May 20, 2014 – The Federal Aviation Administration (FAA) is planning new rules to regulate the use of drones for commercial purposes, the Wall Street Journal reports.

Last week, the FAA reported that an American Airlines pilot came close to hitting a drone while flying towards a Tallahassee, Florida, airport in March. At 2,300 feet above the ground, the drone was flying unusually high, as current FAA regulations require unmanned aircraft to keep below 400 feet. According to the agency, serious damage could have occurred had the drone been sucked into a jet engine.

The FAA plans to propose new regulations on commercial drone use in November, but users fear that the agency’s rules might unduly restrict drone usage. Currently, all commercial drone users must seek FAA approval, and to date, only two commercial drones have been approved.

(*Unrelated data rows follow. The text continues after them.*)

# ML estimates for materials that may not exist

When Mg3Ag4Al (space group P4/mmm) is calculated with ML-r²SCAN, the states at Fermi level with spin-orbit coupling is 0.234 per eV per atom.

We ran ML-r²SCAN on CrInO3 (space group R-3, #148) (at a temperature of 300 K) and found that its lattice thermal conductivity in 100 nm grains is 7.9 W/(m K).

When Mn6VZn (space group P-31m, #162) is calculated with ML-r²SCAN, the highest plasma frequency is 3.52 eV.

We ran ML-r²SCAN on Mg3Ni3Te2S (space group Imma) and found that its density is 5.39 g/cm³.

{"formula": "Hf18Mg3V3O50", "sg": "No. 1", "xc": "ML-r2SCAN+U", "G [GPa]": 80}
ML-r2SCAN gives Ti2TaP2 (space group P4/mbm) a speed of longitudinal sound waves of 6.4 km s⁻¹.

ML-r2SCAN+U gives trigonal BaNiRuO6 (space group P312, #149) a speed of longitudinal sound waves of 5.4 km s⁻¹.

ML-r2SCAN+U gives monoclinic CaGa(PO4)2 (space group C2/m, #12) a speed of longitudinal sound waves of 6.3 km s⁻¹.

ML-r2SCAN gives trigonal Ca3Pt2Cu2As4 (space group P-3m1, #164) a speed of longitudinal sound waves of 4.3 km s⁻¹.

ML-r2SCAN+rVV10 gives monoclinic Na2Sb4Se7 (space group C2/c, #15) a speed of longitudinal sound waves of 2.8 km s⁻¹.

ML-r2SCAN predicts that tetragonal Pt3Ir2In (space group P4/mmm, #123) has a speed of longitudinal sound waves of 4.3 km s⁻¹.

ML-r2SCAN gives orthorhombic Sc3InAl (space group Cmcm, #63) a speed of longitudinal sound waves of 5.4 km s⁻¹.

ML-r2SCAN gives Ta4GaSn (space group P-6m2) a speed of longitudinal sound waves of 4.6 km s⁻¹.

ML-r2SCAN gives hexagonal ScZrPt4Mn2 (space group P-6m2, #187) a speed of longitudinal sound waves of 4.4 km s⁻¹.

ML-r2SCAN predicts that hexagonal Sr2IrMg3 (space group P6_3/mmc, #194) has a speed of longitudinal sound waves of 3.7 km s⁻¹.

ML-r2SCAN+rVV10 predicts that FrK2TaTe4 (space group I-42m) has a speed of longitudinal sound waves of 2.2 km s⁻¹.

ML-r2SCAN gives hexagonal Hf3PdRhCuAl3 (space group P-6, #174) a speed of longitudinal sound waves of 5.1 km s⁻¹.

ML-r2SCAN predicts that tetragonal Y2InFe2 (space group P4/mbm, #127) has a speed of longitudinal sound waves of 4.4 km s⁻¹.

ML-r2SCAN gives hexagonal Ti4SbSn (space group P-6m2, #187) a speed of longitudinal sound waves of 5.3 km s⁻¹.

ML-r2SCAN predicts that Co2Al3Sn (space group R-3m) has a speed of longitudinal sound waves of 6.0 km s⁻¹.

ML-r2SCAN predicts that monoclinic Ag5Te2F (space group Cm, #8) has a speed of longitudinal sound waves of 2.9 km s⁻¹.

ML-r2SCAN gives Cu2HfO4 (space group I41/amd) a speed of longitudinal sound waves of 5.0 km s⁻¹.

ML-r2SCAN predicts that monoclinic Hf4Rh5Ir (space group C2/m, #12) has a speed of longitudinal sound waves of 4.7 km s⁻¹.

ML-r2SCAN predicts that tetragonal Sc3RhGe2 (space group P4/mmm, #123) has a speed of longitudinal sound waves of 5.1 km s⁻¹.

ML-r2SCAN gives hexagonal Mn4GaC2Sb (space group P6_3mc, #186) a speed of longitudinal sound waves of 5.5 km s⁻¹.

ML-r2SCAN gives tetragonal NiZnGe (space group P4/nmm, #129) a speed of longitudinal sound waves of 4.8 km s⁻¹.

ML-r2SCAN+rVV10 gives tetragonal La3Sn8Sb3P9 (space group I-4m2, #119) a speed of longitudinal sound waves of 4.3 km s⁻¹.

ML-r2SCAN predicts that monoclinic Na2LiVO4 (space group C2/m, #12) has a speed of longitudinal sound waves of 5.8 km s⁻¹.

ML-r2SCAN predicts that monoclinic V2W5 (space group C2/m, #12) has a speed of longitudinal sound waves of 5.3 km s⁻¹.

- SrY2Si3O10 (space group P-1, triclinic), substitutional iridium on the yttrium site, growth conditions giving the lowest defect formation energy: ML-r2SCAN with HSE06 band edges (remark: further charges may be stable) formation energy with Fermi level in mid gap 1.48 eV
- a-Al2O3-SrO-Nb2O5-BaO (molar ratio 29.7:39.1:15.2:15.9): ML-r2SCAN+rVV10 (remark: a learned potential made the glass) Young's modulus 71 GPa
- Ca2RuZn2 (space group Immm), Ru and Ca on each other's sites, charge: 0: ML-r2SCAN meta-GGA energy to exchange two nearby atoms 2.83 eV
- Cl in Al at 450 K: ML-r2SCAN meta-GGA free energy of segregation to grain boundaries -1.41 eV
- cubic GaAs (100) on top of Er2OS2 (001) [P4/nmm]: ML-r2SCAN+rVV10 (remark: this method failed a lab check) work of separation 0.63 J/m²
- AlSb electrode on amorphous SiO2: ML-r2SCAN meta-GGA (remark: a learned potential made the glass; this method failed a lab check) effective work function 3.83 eV
- KBa2TaO5 (space group Immm): ML-r2SCAN meta-GGA mean electron effective mass 0.98 m_e
- BaTiO3 (space group R3m), interstitial Ni: an ML model of the study of a defect (r2SCAN, against HSE06's band edges) (remark: further charges may be stable) defect's formation energy in mid-gap, under the growth that favours it 2.35 eV
- junction between AlxGa1−xP (x = 0.5625) and In0.125Al0.125Ga0.75P, strained to GaP (110): ML-HSE06 with spin–orbit coupling (remark: this method failed a lab check) electron barrier from the first layer into the second 0.17 eV
- Ag15Pd2As15O32 (space group P2/m, monoclinic): ML-r2SCAN meta-GGA shear modulus 12.6 GPa
- HfRh/InGaAs2 (110) metal-semiconductor junction: ML-r2SCAN with HSE06 band edges (remark: this method failed a lab check) electron barrier -0.15 eV
- a-SnO2-Al2O3-Sc2O3 (molar ratio 85.7:9.1:5.1): ML-r2SCAN+rVV10 (remark: a learned potential made the glass) density 6.00 g/cm³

Task: estimate the ML-r2SCAN+rVV10 with HSE06 band edges result for NiAl(110) on YPO4(100) (zircon structure).
Answer: n-type SBH 3.42 eV

Task: estimate the ML model of a learned potential result for amorphous Ge$_{28}$Si$_{10}$Se$_{62}$ (at.%).
Answer: density ρ 3.97 g/cm³

Task: estimate the ML-r2SCAN and HSE06 result for Sc(IO3)(SeO4) (P3).
Answer: optical dielectric constant 3.26

Task: estimate the ML-r2SCAN+rVV10 result for Zr$_{4}$Sc$_{9}$ (No. 164).
Answer: ΔH$_{f}$ 0.04 eV per atom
According to ML-HSE06+SOC, the Al0.1875Ga0.8125As0.3125Sb0.6875/Al0.125Ga0.875Sb heterojunction, (001) orientation, at the in-plane lattice constant of InAs0.25P0.75 (remark: this method failed a lab check) has a barrier height for electrons going from Al0.1875Ga0.8125As0.3125Sb0.6875 to Al0.125Ga0.875Sb of 0.21 eV.
According to ML-HSE06+SOC, the GaAs0.3125P0.6875/MgS heterojunction, (001) orientation, at the in-plane lattice constant of Al0.375Ga0.625P (remark: this method failed a lab check) has a barrier height for electrons going from GaAs0.3125P0.6875 to MgS of 0.09 eV.
At the ML-HSE06+SOC level, the MgSe/In0.5Al0.3125Ga0.1875As0.8125P0.1875 heterojunction, (001) orientation, at the in-plane lattice constant of InP (remark: this method failed a lab check) shows a barrier height for electrons going from MgSe to In0.5Al0.3125Ga0.1875As0.8125P0.1875 of -0.61 eV.
At the ML-HSE06+SOC level, Si0.8125Ge0.15625Sn0.03125/Si0.4375Ge0.5Sn0.0625 on Ge(001) (remark: this method failed a lab check) shows a barrier height for electrons going from Si0.8125Ge0.15625Sn0.03125 to Si0.4375Ge0.5Sn0.0625 of 0.40 eV.
According to ML-HSE06+SOC, the Zn0.5625Mg0.4375Se0.9375Te0.0625/In0.875Al0.125P heterojunction, (001) orientation, at the in-plane lattice constant of InAs (remark: this method failed a lab check) has a barrier height for electrons going from Zn0.5625Mg0.4375Se0.9375Te0.0625 to In0.875Al0.125P of -0.35 eV.
According to ML-HSE06+SOC, the In0.5625Al0.4375As/In0.5625Al0.4375As0.75P0.25 heterojunction, (001) orientation, at the in-plane lattice constant of In0.375Al0.625As (remark: this method failed a lab check) has a barrier height for electrons going from In0.5625Al0.4375As to In0.5625Al0.4375As0.75P0.25 of 0.10 eV.
According to ML-HSE06+SOC, the Si0.6875Ge0.3125/Si0.71875Ge0.15625Sn0.125 heterojunction, (001) orientation, at the in-plane lattice constant of Si0.21875Ge0.78125 (remark: this method failed a lab check) has a barrier height for electrons going from Si0.6875Ge0.3125 to Si0.71875Ge0.15625Sn0.125 of 0.15 eV.
According to ML-HSE06+SOC, In0.5Ga0.5P/In0.25Ga0.75P on GaAs(001) (remark: this method failed a lab check) has a barrier height for electrons going from In0.5Ga0.5P to In0.25Ga0.75P of 0.07 eV.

• The agency expects up to 7,500 drones in the sky within 5 years of their rule proposal, though drone makers insist that figure is too low.
• Chris Anderson, who runs 3D Robotics Inc., says that his company sells 2,000 autopilot systems each month to customers looking to build their own drones. Anderson says that DJI Innovations, a Chinese drone maker that produces both commercial and recreational drones, makes 10 times as many drones as his company does.

Currently, FAA inspectors look for reckless flying and monitor complaints to ensure that no drones are being used commercially without a permit.

According to Jim Williams, who heads the agency’s drone office, the FAA may soon allow companies to apply for certification for the use of drones for farming, filmmaking, and power line and oil and gas inspections — none of which are allowed under current rules. However, Williams says that the agency generally considers farmers, who often use drones to monitor their crops, to be "hobbyists," outside of the scope of the regulations.